O. Provide a mechanism to identify controls necessary to meet the NPDES
permit requirements.
P. Implement an illegal-discharge detection and elimination program
to address nonstormwater discharges into the municipality's separate
storm sewer system.
Q. Prevent significant increase in surface runoff volumes, predevelopment
to post-development, thereby mitigating flooding downstream in the
watershed, enlarging floodplains, eroding stream banks and creating
other flood-related health-welfare property losses and to work to
reduce runoff volumes to predevelopment levels.

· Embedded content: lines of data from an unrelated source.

First-principles data

Na3Sr2SbO6 (Fddd) was studied in PBE0, where its calculated smallest valence-to-conduction band separation at the same k-point equals 4.92 eV, its mass density equals 4.44 g/cm^3 and its E_compound − E_competing phases equals 5 meV atom⁻¹.
the W3B2(061) surface (#65) was studied in r2SCAN, where its E_surf equals 3.18 J/m2.
rutile TiO2 (P42/mnm) was studied in a symmetry test for piezoelectricity, where its largest ratio of the squared effective piezoelectric coefficient e31,f to the absolute permittivity equals 0.0 GPa, its hydrostatic piezoelectric coefficient d_h equals 0.0 pC/N, its maximum shear piezoelectric coefficient equals 0.0 pC/N and its max. thickness-shear k² equals 0.0 %.
MoTi3C4 (#166) was studied in r2SCAN, where its mass density equals 5.88 g/cm^3, its E_compound − E_competing phases equals 62 meV atom⁻¹, its atomization energy per atom equals 7.02 eV atom⁻¹ and its density of states at the Fermi energy equals 0.24 per eV per atom.
Within Meep, on r2SCAN+rVV10, SnGaSb (#107) is found to have a dense-line contrast of the mask of 92.9 % and a mask-induced best-focus difference between two pitches of 18.4 nm.
powellite (calcium molybdenum oxide) was studied in r2SCAN (remark: without LO-TO splitting), where its highest Γ-point phonon frequency equals 895 cm-1. As measured, CaMoO4 (I41/a) has a highest zone-centre phonon of 880 cm⁻¹ (scheelite, powder, Raman).
titanium diantimonide (#140) was studied in r2SCAN, where its mass density equals 7.42 g/cm^3, its E_compound − E_competing phases equals -38 meV atom⁻¹, its atomization energy per atom equals 3.66 eV atom⁻¹ and its density of states at the Fermi energy equals 0.18 per eV per atom.
Within Boltzmann equation in r2SCAN+rVV10, rock-salt MgS (Fm-3m) is found to have an off-diagonal fraction κ_OD/κ_L at room temperature (BTE, r2SCAN) of 0.98 %, a lattice thermal conductivity anisotropy ratio κ_max/κ_min at room temperature (BTE, r2SCAN) of 1.00, a smallest eigenvalue of the κ_L tensor at room temperature (r2SCAN-BTE) of 19.05 W/(m·K), an average phonon broadening relative to mode frequency at room temperature from the BTE with the r2SCAN functional of 1.21 % and an average lattice thermal conductivity at room temperature (r2SCAN+rVV10) of 19.05 W/(m·K).
Within r2SCAN, NaYO2 (C2/c) is found to have a mass density of 4.40 g/cm^3, an E_compound − E_competing phases of -126 meV atom⁻¹ and an atomization energy per atom of 5.77 eV atom⁻¹.
Ti8ON3 (C2/m) was studied in r2SCAN, where its calculated energy band gap equals 0.00 eV.
PdScSi (#62) was studied in r2SCAN, where its atomic volume equals 16.5 Å³ per atom.
Within HSE06+D3, LiSbS2 (#148) is found to have a calculated energy band gap of 1.54 eV.
zirconium pentatelluride (#63) was studied in r2SCAN+D4 (remark: only rough, in a semimetal), where its second-highest principal plasma energy divided by the highest equals 0.58.
Within r2SCAN, the V2As24O41(110) surface (#16) (remark: perhaps lowered by a distortion) is found to have an E_surf of 0.03 J/m2.
Ni2Gd2O5 (#123) was studied in HSE06, where its calculated smallest valence-to-conduction band separation at the same k-point equals 2.49 eV.
Sn4Au2Pt (#166) was studied in r2SCAN+rVV10, where its formation enthalpy equals -0.22 eV atom⁻¹.
Within r2SCAN, the (0001) surface of Zr5CoSb3 (P63/mcm) is found to have an E_surf of 1.34 J/m2.
NbNaSe2 (#194) was studied in Boltzmann equation in r2SCAN+rVV10, where its off-diagonal fraction κ_OD/κ_L at room temperature (BTE, r2SCAN) equals 1.32 %, its lattice thermal conductivity anisotropy ratio κ_max/κ_min at room temperature (BTE, r2SCAN) equals 2.74, its smallest eigenvalue of the κ_L tensor at room temperature (r2SCAN-BTE) equals 4.62 W/(m·K), its average phonon broadening relative to mode frequency at room temperature from the BTE with the r2SCAN functional equals 0.81 % and its BTE-calculated mean phonon thermal conductivity κ_ph at room temperature using the r²SCAN functional equals 9.96 W/(m·K).
zinc-blende aluminium antimonide was studied in HSE06, where its κ_lat (a axis, 300 K, HSE06 BTE) equals 60.56 W/(m·K), its bb component of the lattice thermal conductivity tensor at room temperature (BTE with HSE06 force constants) equals 60.56 W/(m·K), its κ_L along c at room temperature (HSE06, phonon BTE) equals 60.56 W/(m·K), its κ-weighted median phonon MFP (HSE06, BTE, 300 K) equals 339.1 nm, its mean lattice contribution to the thermal conductivity at room temperature with all elements monoisotopic (Boltzmann equation, HSE06) equals 63.81 W/(m·K) and its four-phonon scattering rate normalized to the total rate for heat-carrying phonons at room temperature (BTE at the HSE06 level) equals 22.8 %. As measured, it has a thermal conductivity of 56 W/(m K) (300 K) and a thermal conductivity of 0.57 W/(cm K), or 57 W/(m K) (300 K, lattice part).
Within r2SCAN, Cs2HfO3 (Cmcm) is found to have an elastic shear modulus of 21 GPa and a Young's modulus of elasticity of 55 GPa.
Within AMSET without the carriers' screening of phonons (r2SCAN's bands fitted to HSE06's, with spin-orbit coupling), chalcopyrite ZnSiAs2 (I-42d) is found to have a Fröhlich scattering fraction for electrons in the impurity-free crystal at 600 K of 90 %, a best-to-worst-axis S²σ ratio at 600 K from AMSET, at the electron concentration that maximizes the best-axis S²σ of 1.2, an AMSET-calculated best-axis power factor (PF) at 600 K, maximized over electron concentration of 74.7 μW/(cm K²), an electron conductivity σ_n at 600 K (10¹⁹ electrons/cm³, AMSET) of 198 S/cm and an electron mobility at n = 10¹⁹ cm⁻³ and 600 K (AMSET) of 124 cm²/(V s).
Within r2SCAN+rVV10, the BiRhNa(201) surface (#62) is found to have an E_surf of 0.76 J/m2.
Within AMSET without the carriers' screening of phonons (r2SCAN's bands fitted to HSE06's, with spin-orbit coupling), CaSb2Te4 (R-3m) is found to have a fraction of hole scattering due to polar phonons in the pure crystal at 600 K of 94 %, a thermoelectric power factor (PF) anisotropy ratio, best/worst axis, with hole doping optimized for the best axis (AMSET, T = 600 K) of 5.2, a maximum p-type power factor along the best axis at 600 K from AMSET of 5.6 μW/(cm K²), a p-type conductivity at p = 10¹⁹ cm⁻³ and 600 K (AMSET) of 34 S/cm and an AMSET carrier mobility at a p-type doping level of 10¹⁹ cm⁻³ and T = 600 K of 21 cm²/(V s).
Tl4Pt2Er5 (#55) was studied in r2SCAN, where its mass density equals 12.86 g/cm^3, its E_compound − E_competing phases equals -10 meV atom⁻¹ and its density of states at the Fermi energy equals 0.50 per eV per atom.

The municipality is empowered to regulate land use activities
that affect stormwater impacts by the authority of the First Class
Township Code, 53 P.S. § 55101 et seq., and the Municipalities
Planning Code, 53 P.S. § 10101 et seq.
Any other ordinance provision(s) or regulation of the municipality
inconsistent with any of the provisions of this Part is hereby repealed
to the extent of the inconsistency only.
In the event that any section or provision of this Part is declared
invalid by a court of competent jurisdiction, such decision shall
not affect the validity of any of the remaining provisions of this
Part.
Any permit or authorization issued or approved based on false,
misleading or erroneous information provided by the applicant is void
without the necessity of any proceedings for revocation. Any work
undertaken or use established pursuant to such permit or other authorization
is unlawful. No action may be taken by a board, agency or employee
of the municipality purporting to validate such violation.